The Enforcement Directorate (ED) has attached proceeds of crime totalling ₹4,189.89 crore in multiple cryptocurrency-related investigations and has declared one accused a Fugitive Economic Offender, Parliament was informed on Monday. The disclosures came in a written reply to the Lok Sabha and mark one of the most substantial asset-attachment announcements linked to virtual digital assets (VDAs) in recent months.

According to the statement, the ED has pursued several cases under the Prevention of Money Laundering Act (PMLA), resulting in the attachment, seizure or freezing of these crypto-linked proceeds. The agency has also arrested 29 individuals and filed 22 prosecution complaints so far as part of its drive against alleged laundering through crypto channels. These enforcement actions form a concentrated effort by Indian authorities to clamp down on suspected illicit flows routed via unregulated or opaque virtual asset ecosystems.

The Ministry of Finance disclosure also highlighted the role of the Central Board of Direct Taxes (CBDT) in identifying undeclared income from VDAs. The CBDT detected ₹888.82 crore of undisclosed income arising from virtual digital asset transactions during search and seizure operations and has issued compliance communications to assessable taxpayers. As part of compliance enforcement, the CBDT has reportedly sent 44,057 communications to taxpayers who traded or invested in VDAs but failed to report them in the Schedule VDA of their income-tax returns.

Bringing VDAs under the PMLA framework has enabled investigative agencies to treat certain crypto proceeds as proceeds of crime where evidence of predicate offences exists. The ED’s statement points to cross-case investigations, multiple arrests, and ongoing prosecution efforts aimed at dismantling complex money-laundering chains that may involve mixing of fiat and crypto assets across jurisdictions. Officials say these steps are intended both to recover illicit gains and deter misuse of digital assets for criminal activity.

The declaration of a Fugitive Economic Offender (FEO) in one of the cases is significant because the Fugitive Economic Offenders Act allows authorities to confiscate properties of accused persons who flee the country to avoid prosecution. Once designated an FEO by the adjudicating authority, legal processes permit recovery and attachment of properties and proceeds linked to the accused. The ED’s move to invoke this route signals its intent to pursue not just attached assets but also residual proceeds and overseas leads where available.

Industry observers say such actions are likely to sharpen regulatory scrutiny of the crypto sector in India. While the government has introduced tax and reporting rules for VDAs in recent years, the large-scale attachments and income detection numbers underline enforcement priorities focused on tax evasion, unreported gains and potential money-laundering pathways. Market participants and compliance professionals will be watching for further details on the types of crypto instruments, exchanges, and schemes that featured in the ED’s cases.

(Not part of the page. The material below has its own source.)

DFT results

Hf$_{0.5}$Zr$_{0.5}$O$_2$ in the tetragonal P42/nmc phase with 6.25% titanium substitution on the cation sublattice (epitaxially strained to the (001) plane of the polar phase at +1% biaxial strain, in its own lowest-energy orientation, single Hf$_{15}$Zr$_{15}$Ti$_2$O$_{64}$ SQS) was studied in r2SCAN+rVV10 (remark: the tetragonal cell is distorted, and is tetragonal only on average), where its effective coordination number of O equals 3.1 and its mean bond length of O equals 2.112 Å.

Experts caution that crypto’s cross-border nature requires international cooperation for effective asset tracing and recovery. Indian agencies have, in past probes, sought mutual legal assistance and coordinated seizures with foreign counterparts to follow funds moved across exchanges, mixers and chain-hopping operations. The ED’s announcement underscores a multi-pronged approach — enforcement, prosecution and tax compliance — that aims to reduce regulatory arbitrage and make illicit crypto flows harder to conceal.

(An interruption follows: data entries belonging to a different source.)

NaSrAs (space group F-43m), (110) surface, 7.6 Å film | SOGGA | surface formation energy 0.58 J m-2
Y2Ni4AlSi3 (space group P-4m2, No. 115), neutral silicon monovacancy (V_Si) (4-fold site), 30-atom cell | HSE06 | near-Fermi-level density of states (DOS, window half-width ≈ 0.4 eV) 0.494 states/eV per atom
UHg2 (space group P6/mmm, No. 191), (10-10) surface plane, 4.4 Å film | r²SCAN | net magnetic moment μ 1.40 μB per atom
Pt2CuAl (space group I4/mmm), neutral Pt vacancy, 32-atom cell | r²SCAN | near-Fermi-level density of states (DOS, window half-width ≈ 0.4 eV) 0.248 states/eV per atom
SnGeO4 (space group I41md), (100) surface, 9.8 Å film | r2SCAN+D3(BJ) (remark: doubtful: the cell isn't fully relaxed) | valence band maximum below the vacuum level 7.41 eV
Ag2PO4 (space group I4/mmm, No. 139), neutral silver monovacancy (V_Ag), 28-atom cell | mBEEF | near-Fermi-level density of states (DOS, window half-width ≈ 0.4 eV) 0.394 states/eV per atom
VW2TaS8 (space group P3m1, No. 156), neutral vanadium self-interstitial, 36-atom cell | PBEsol+DMFT | maximum dynamically screened moment of a d shell in the paramagnetic state 3.387 μB | maximum equal-time d-shell moment 3.501 μB
PbTi2O5 (space group Pmmn, No. 59), (100) surface plane, 5.6 Å film | HSE06 | theoretical minimum direct band gap 4.071 eV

Computed values

| crystal | symmetry | case | experiment | theory | remark | result |
|---|---|---|---|---|---|---|
| Mo1 S2 Se2 V1 | P3m1, No. 156 | Br(Se) defect (next to 3 Mo), 1 in 8 | - | PBE+D3(BJ) | - | lattice constant a 3.209 Å; lattice constant c 12.07 Å; mean distance from the doped site to its 3 nearest neighbours 2.578 Å; change in volume per atom -0.874 % |
| Al2 As5 In4 P1 | P1, No. 1 | - | - | DFT-PBEsol | doubtful: the gap is so narrow that the bands may be inverted | hole mass (harmonic mean over directions) 0.063 m_e |
| Ge5 Si1 | P63mc, No. 186 | - | - | DFT-PBE | - | calculated gap between filled and empty levels 0.043 eV |
| Mg2Si2AsP3 | C2 | - | - | DFT-PBEsol | - | bulk modulus 72 GPa |
| zinc-blende InP | F-43m | (110) surface, 8.4 Å film | electron affinity = 4.4 eV ((110) face, derived from the photoelectric threshold) | DFT-PBE | - | electron affinity 4.01 eV |
| Te2 W1 | Pmn21, No. 31 | sheet, 1 layer | Te2 W1 (Pmn21): work function = 4.9 eV ((001) face, laser ARPES) | rev-vdW-DF2 | - | work function 4.41 eV |
| cubic perovskite BaSnO3 | - | Cl(O) defect, 1 in 24 | - | DFT-PBE | - | substitution energy 2.28 eV |
| SiGe | P-6m2 | In substituting for Si (next to 4 Ge), 25% In | - | DFT-PBE | doubtful | net spin moment of the cell 0.186 μB; largest spin moment on one atom 0.056 μB |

The government’s disclosures to Parliament did not name all the entities or individuals involved in the attached cases, nor did they detail the exact modus operandi in each case. However, the broad statistics — attachments worth over ₹4,189 crore, nearly 30 arrests and more than 22 prosecution complaints — indicate a sustained enforcement campaign targeting diverse crypto-linked offences. Authorities have signalled that more investigations and legal actions could follow as probes continue.

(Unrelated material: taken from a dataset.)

Task: estimate the HSE06 on r2SCAN geometries result for an O vacancy (charge +1; the missing O was bonded to 3 In; nearest metals In at 2.0 Å, In at 2.0 Å, In at 2.3 Å, Zn at 3.4 Å and Zn at 3.5 Å) in amorphous In-Zn oxide (In:Zn = 5:1) (remark: not checked against measurements; a learned potential made the glass; it may ionize in a larger cell; this form is never the stable one in HSE06).
Answer: overall ESR hyperfine broadening from In, Ga and H nuclei (standard deviation σ) 320.3 mT, overall ESR hyperfine broadening from In, Ga and H nuclei (standard deviation σ, single dominant nucleus excluded) 59.8 mT and effective fraction of the ~170-atom cell over which the spin is delocalised (participation ratio) 0.055

Task: estimate the ωB97M-V/C-PCM//B3LYP-D4 result for the aqueous cleavage of the Si-C bond of Si(OH)3-CH2OH (a cluster model of a low-k film, as made or after a plasma) by acid hydrolysis with H3O⁺ (3 further explicit waters, etchant at 1 mol/L, dissociative path) (remark: this method missed its lab check; probably too high, as the hydronium must stay beside the bond).
Answer: Δ‡G at 25 °C (greatest increase from the reactants or any preceding local minimum) 183.4 kJ mol⁻¹ and common logarithm of the transition-state theory (TST) rate per bond per second in 1 molar etchant at 25 °C -19.3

What this means for investors and service providers is an elevated expectation of compliance and transparency. Regulators and tax authorities are increasingly equipped to detect undeclared VDA transactions and pursue cases where proceeds are linked to criminal predicates. For legitimate market participants, the message is clear: proper reporting, adherence to anti-money-laundering (AML) norms and swift cooperation with authorities will be essential to operate within India’s evolving legal framework for virtual assets.

As probes progress, stakeholders will look for more granular public information about the specific channels used to launder funds, the role of domestic or foreign exchanges, and whether any systemic gaps in compliance or oversight contributed to the alleged misuse. Meanwhile, the ED’s attachments and the CBDT’s detection numbers are likely to feature in ongoing policy debates on how India balances innovation in digital assets with robust safeguards against financial crime.